Italy marks 80 years of Republic as South grapples with its legacy

Military ceremonies in Rome celebrate democracy's birth, but Campania's experience of the postwar state tells a more complicated story

Rosaria Esposito1,247 wordsEdition4Thursday, 4 June 2026 — Edition № 4

Italy celebrated the 80th anniversary of the birth of the Republic on June 2 with ceremonies, military parades and flypasts in Rome, according to Euronews. The commemorations marked the 1946 referendum that paved the way for democracy and the end of fascism. Yet in Campania, where the postwar state's promises have often collided with the realities of underdevelopment, organised crime and institutional neglect, the anniversary carries a more ambivalent weight.

The Republic was born from a rupture: the monarchy, discredited by fascism and war, was rejected by Italian voters in favour of a democratic constitution. Euronews reported that Rome's ceremonies emphasised continuity and national pride.

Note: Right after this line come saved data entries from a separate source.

Computed values

crystal, space group, case, functional, remark, result, measured
TaGe2 (tantalum digermanide), I4/mcm, -, PET-OMat-S (machine-learned potential), -, volume 18 Å³ per atom, TaGe2 (P6222): volume = 15.79 Å³/atom (diffraction)
Ge6SSeTe4, P3m1, -2% (0001) biaxial strain, DFT-HSE06, -, calculated band gap 0.3 eV, -
ordered BeZnS1.5Te0.5, Amm2, at a pressure of 4 GPa, DFT-r2SCAN, -, static dielectric constant 8, -
ordered KAl0.5In0.5Te2, I-42m, -, WC, -, formation energy -0.7 eV per atom, -
InGeGaTe3, I4mm, +1% (100) biaxial strain, r²SCAN+SOC, -, "energy relative to the unstrained cell 0.992 meV/atom; mean in-plane stress, positive in tension 0.589 GPa", -
In2GaAl3As6, P3m1, -, DFT-PBEsol, -, lowest optical phonon at the zone centre (negative if imaginary) 32.26 cm⁻¹; mean lattice thermal conductivity at 300 K 15.17 W/(m K); lattice thermal conductivity across the c axis at 300 K 18.80 W/(m K); mean lattice thermal conductivity at 300 K with a single isotope of each element 15.20 W/(m K), -
Ba2HfS2Se2, I4/mmm, +2.4% biaxial strain in the (001) plane, DFT-HSE06, -, strain normal to the (001) plane -1.262 %, -
fluorite-type cobalt disilicide, Fm-3m, +2% biaxial (111) strain at constant perpendicular cell length, DFT-PBEsol, -, phonon-limited resistivity at 300 K 11 μΩ cm, "unstrained CoSi2 (Fm-3m): resistivity = 15 μΩ cm (single crystal, 298 K, high residual resistivity from defects)"
ordered In0.6Al0.4P0.6As0.4, R3m, -, r²SCAN+rVV10, doubtful: it includes the strain energy of another functional's geometry, formation energy -0.4 eV per atom, -
Nb4Rh4Sn3Sb, P-43m, -1% (111) biaxial strain, DFT-HSE06, -, calculated band gap 0.0 eV, -
Rh4NiAu, P4/mmm, -, DFT-PBEsol, -, lowest optical phonon at the zone centre (negative if imaginary) 79.01 cm⁻¹, -
MnP-type nickel monosilicide, -, -1% (100) biaxial strain, DFT-HSE06, -, lowest optical phonon at the zone centre (negative if imaginary) 163.2 cm⁻¹, -
Si5GeSn4, R3m, -, DFT-r2SCAN, -, lowest optical phonon at the zone centre (negative if imaginary) 41.09 cm⁻¹, -
Zn3GaO4, I-42m, -, DFT-PBEsol, -, volume 12 Å³ per atom, -
Mg2AlNbO6, R3, -, DFT-HSE06, -, calculated smallest direct gap 5.629 eV; hole mass (harmonic mean over directions) 1.596 m_e, -
TiNbNi, Ima2, -, DFT-r2SCAN, -, volume 15 Å³ per atom, -
Na2PdSe2, Cmc21, -, DFT-r2SCAN, -, highest zone-centre vibration of the computed cell 236.7 cm⁻¹, -
damiaoite (PtIn2), -, -1.2% (111) biaxial strain, DFT-PBEsol, -, volume 21 Å³ per atom, unstrained PtIn2 (Fm-3m): volume = 21.37 Å³/atom (diffraction)
AgSb3, R-3m, -, r²SCAN+D3(BJ)-ATM, -, density of states within about 0.2 eV of the Fermi level 0.489 states/eV per atom; mean Fermi velocity 10.16 10⁵ m/s, -
AlLa, Pm-3m, -, DFT-PBEsol, -, volume 26 Å³ per atom, -
NbWO4, P2/m, -, BEEF-vdW, -, density of states within about 0.2 eV of the Fermi level 0.504 states/eV per atom, -
HfPtNi2, P4/mmm, fixed HfPtPd2 cell, DFT-PBEsol, without LO-TO splitting, highest zone-center phonon 162 cm⁻¹, -
ordered MgZn0.5Cd0.5PtO4, Imm2, -, AM05, -, hole mass (harmonic mean over directions) 1.797 m_e, -
Ba3Bi2, P-3m1, -, DFT-r2SCAN, without LO-TO splitting, highest zone-center phonon 96 cm⁻¹, -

But eighty years later, the South's experience of that Republic diverges sharply from the narrative of institutional triumph celebrated in the capital.

Campania entered the postwar order as one of Italy's poorest regions, ravaged by war and dependent on agriculture and informal economies. The state's development programmes — the Cassa per il Mezzogiorno, the industrial zones, the infrastructure investments — brought some modernisation but also left the region structurally dependent on subsidies and vulnerable to the capture of public resources by organised crime. Naples itself became a symbol of the Republic's contradictions: a city of immense cultural heritage and popular vitality, yet burdened by poverty, corruption and the Camorra's grip on the local economy.